--- YOUR TASKS ---
A. According to the text on process automation, how many recruiters does the agency run?
B. List the three ATS systems that the process automation text says the senior recruiter has open in browser tabs, along with what each one is open for.

--- TEXT UNDER STUDY ---
•••

Process automation

Process automation playbook: 3 ATS systems, one queue

A senior recruiter has three ATS tabs open at 18:47, the same candidate in two of them, and 400 CVs left. Here is the playbook we used to fix it.

Jacob Molkenboer· Founder · A Brand New Company· 15 Jun 2026· 11 min

Wooden switchboard with three brass patch cables routed into one central jack, one cable green, on ivory desk.

It is 18:47 on a Tuesday in Tilburg. A senior recruiter has three browser tabs open: Bullhorn for the pipeline, Otys for the vacancy feeds, and Carerix because that is where her client's placement history has lived for the last twelve years. The same candidate appears in two of those tabs under slightly different spellings of his last name. She has 400 unread CVs in her inbox. She picks one up, sees a duplicate flag, puts it down to merge the duplicate in Carerix, and by the time she comes back she has lost the thread of the first candidate. This is the process automation work we were hired to fix.

The agency runs 22 recruiters and roughly 2,640 candidate submissions per week. Around a third are duplicates of someone already sitting in at least one of the three systems. The reconciliation work alone was eating about ninety minutes per recruiter per day, every day, with no end in sight. The brief was simple to state and not simple to ship: reconcile the three systems without ever auto-rejecting a CV that a recruiter has not personally rated.

What 2,640 weekly submissions actually look like

The first thing to understand is that "duplicate candidate" is not a single problem. It is at least four overlapping problems, and they need different fixes.

Same person, same email, two records. Trivial in theory, ten thousand edge cases in practice (personal vs. work email, agency-forwarded inboxes, gmail dot tricks).
Same person, different email, same phone. Common after a job change.
Same person, no email or phone overlap, but same name, year of birth, and last employer. Very common when a candidate applies through a job board years apart.
Different people, same name. Frequent in the Dutch market, where common surnames stack up fast.

Before the agent existed, the agency had tried two things. First, a Friday duplicate-cleanup hour where every recruiter was supposed to dedup their own desk. It died inside three weeks because nobody finishes that hour with a smaller queue than they started, and nobody has the political capital to flag a colleague's record as wrong. Second, a third-party dedup vendor that ran against Bullhorn alone, ignored the other two systems entirely, and quietly cost €1,400 a month for the privilege. Neither approach survived contact with a multi-system desk.

•••

--- RAW DATA ---
0.8333, 0.0, 0.2276], ["H", 0.6667, 0.1667, 0.2276], ["H", 0.8333, 0.5, 0.2276], ["H", 0.0, 0.8333, 0.2276], ["H", 0.0, 0.3333, 0.2276], ["Ba", 0.3792, 0.4291, 0.6699], ["O", 0.5988, 0.0175, 0.6938], ["O", 0.6808, 0.351, 0.5611], ["O", 0.1568, 0.8324, 0.5621], ["Nb", 0.7729, 0.3763, 0.8903], ["N", 0.0838, 0.0319, 0.7983], ["Nb", 0.169, 0.0484, 0.6518], ["Ba", 0.3139, 0.9387, 0.8191], ["O", 0.8101, 0.4161, 0.8552], ["O", 0.5099, 0.9944, 0.5629], ["O", 0.0552, 0.6701, 0.8099], ["O", 0.1697, 0.0385, 0.9227], ["Ba", 0.5086, 0.8324, 0.6556], ["O", 0.8348, 0.2475, 0.8989], ["Ba", 0.6824, 0.3895, 0.81], ["O", 0.4016, 0.5444, 0.7449], ["Ba", 0.3152, 0.269, 0.7716], ["O", 0.5917, 0.6615, 0.6981], ["O", 0.014, 0.0224, 0.9662], ["O", 0.9997, 0.968, 0.6709], ["Ba", 0.3412, 0.9082, 0.9347], ["O", 0.1561, 0.8365, 0.9679], ["O", 0.1912, 0.212, 0.6339], ["Ba", 0.6027, 0.0688, 0.7688], ["O", 0.3002, 0.4172, 0.864], ["O", 0.2641, 0.6717, 0.9031], ["Ba", 0.7449, 0.0235, 0.9344], ["N", 0.6138, 0.0533, 0.6149], ["O", 0.6587, 0.8408, 0.5621], ["Ba", 0.0258, 0.5343, 0.6932], ["O", 0.7592, 0.4816, 0.6873], ["Ba", 0.1726, 0.5804, 0.7694], ["O", 0.7424, 0.4696, 0.621], ["Ba", 0.5202, 0.239, 0.5967], ["O", 0.9731, 0.5024, 0.9687], ["O", 0.9167, 0.2756, 0.6796], ["Ba", 0.3854, 0.9991, 0.7185], ["O", 0.8276, 0.9675, 0.6046], ["Ba", 0.8389, 0.0651, 0.7103], ["O", 0.3194, 0.8503, 0.7677], ["Ba", 0.0284, 0.7953, 0.7659], ["O", 0.3684, 0.7382, 0.8426], ["Nb", 0.9473, 0.0932, 0.797], ["Nb", 0.6989, 0.0161, 0.5858], ["Ba", 0.8825, 0.759, 0.8269], ["O", 0.6004, 0.5857, 0.8345], ["O", 0.8349, 0.2017, 0.9679], ["Ba", 0.5763, 0.7214, 0.788], ["O", 0.3232, 0.6625, 0.9658], ["O", 0.3102, 0.6522, 0.5625], ["Ba", 0.3288, 0.191, 0.882], ["O", 0.6066, 0.8524, 0.7417], ["O", 0.4053, 0.2827, 0.8263], ["Ba", 0.7785, 0.6649, 0.6578], ["O", 0.1602, 0.3163, 0.9685], ["O", 0.4962, 0.4952, 0.5629], ["O", 0.3311, 0.6967, 0.7025], ["O", 0.9849, 0.577, 0.7386], ["Ba", 0.0656, 0.0114, 0.5824], ["Ba", 0.3064, 0.8184, 0.5965], ["Ba", 0.099, 0.5024, 0.8408], ["O", 0.106, 0.4978, 0.6194], ["Nb", 0.3977, 0.8011, 0.8777], ["O", 0.5864, 0.3086, 0.903], ["O", 0.2656, 0.32, 0.9233], ["O", 0.3359, 0.1179, 0.672], ["O", 0.3472, 0.1726, 0.9686], ["Ba", 0.6758, 0.6632, 0.5954], ["O", 0.1596, 0.9249, 0.6255], ["Ba", 0.6938, 0.4906, 0.7343], ["Ba", 0.4721, 0.6142, 0.9337], ["N", 0.3744, 0.961, 0.8759], ["O", 0.5915, 0.1198, 0.8152], ["Ba", 0.2929, 0.4589, 0.5971], ["O", 0.3205, 0.4885, 0.805], ["Nb", 0.2021, 0.1784, 0.9481], ["O", 0.1397, 0.2916, 0.5616], ["O", 0.583, 0.8609, 0.8938], ["Ba", 0.0835, 0.4498, 0.9328], ["Ba", 0.9608, 0.7802, 0.936], ["O", 0.9744, 0.2458, 0.8197], ["O", 0.8829, 0.5318, 0.9116], ["Ba", 0.9194, 0.4952, 0.5874], ["Ba", 0.9511, 0.2352, 0.6334], ["O", 0.8052, 0.6374, 0.9693], ["N", 0.5029, 0.6079, 0.6379], ["Nb", 0.4816, 0.6969, 0.7214], ["O", 0.8574, 0.6865, 0.5618], ["O", 0.7617, 0.6436, 0.7827], ["O", 0.5034, 0.4746, 0.9684], ["Ba", 0.7218, 0.0801, 0.8487], ["Ba", 0.6569, 0.2439, 0.6654], ["O", 0.9115, 0.1282, 0.7626], ["O", 0.7815, 0.937, 0.8133], ["O", 0.6624, 0.8216, 0.9661], ["O", 0.5276, 0.0301, 0.9676], ["Nb", 0.403, 0.4519, 0.8339], ["Ba", 0.6809, 0.3711, 0.9535], ["N", 0.8289, 0.1801, 0.5659], ["O", 0.3221, 0.1561, 0.5623], ["N", 0.5054, 0.2277, 0.75]]}, "definitions": "The barrier for holes is the channel's valence edge less the insulator's, and that for electrons is the insulator's conduction edge less the channel's. By our own rule, the glass's valence edge passes over one filled level for every 20 anions, which in oxides usually puts it 0.2 to 0.7 eV under the highest, and with nitrogen can put it further. Its conduction edge passes over up to as many empty levels that are spread over fewer than ten atoms.", "run_times": ["r²SCAN and HSE06 on the channel's crystal (8 atoms): 8 s on 16 vCPUs (Intel Xeon).", "melt, quench and vibrations of the glass with PET-MAD, 6 runs (90 atoms): 1,623 to 1,801 s each on 4 vCPUs (AMD EPYC).", "r²SCAN relaxation of the glass in the DFT code, 6 runs (90 atoms): 170 to 760 s each on 16 vCPUs (AMD EPYC, Intel Xeon).", "levels of the glass in the DFT code, once with HSE06 and twice with dielectric-dependent PBE0, 6 runs (90 atoms): 284 to 591 s each on 16 vCPUs (AMD EPYC, Intel Xeon).", "melt and quench of the insulator on the channel with PET-MAD, 10 runs (269 atoms): 977 to 3,625 s each on 16 vCPUs (AMD EPYC).", "r²SCAN relaxation of the stack in the DFT code, 10 runs (365 atoms): 337 to 816 s each on 16 vCPUs (AMD EPYC, Intel Xeon)."]}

•••

--- ANSWERS FOR THE EXERCISE ---
A. 22 recruiters.

B.
- Bullhorn: for the pipeline
- Otys: for the vacancy feeds
- Carerix: because that is where her client's placement history has lived for the last twelve years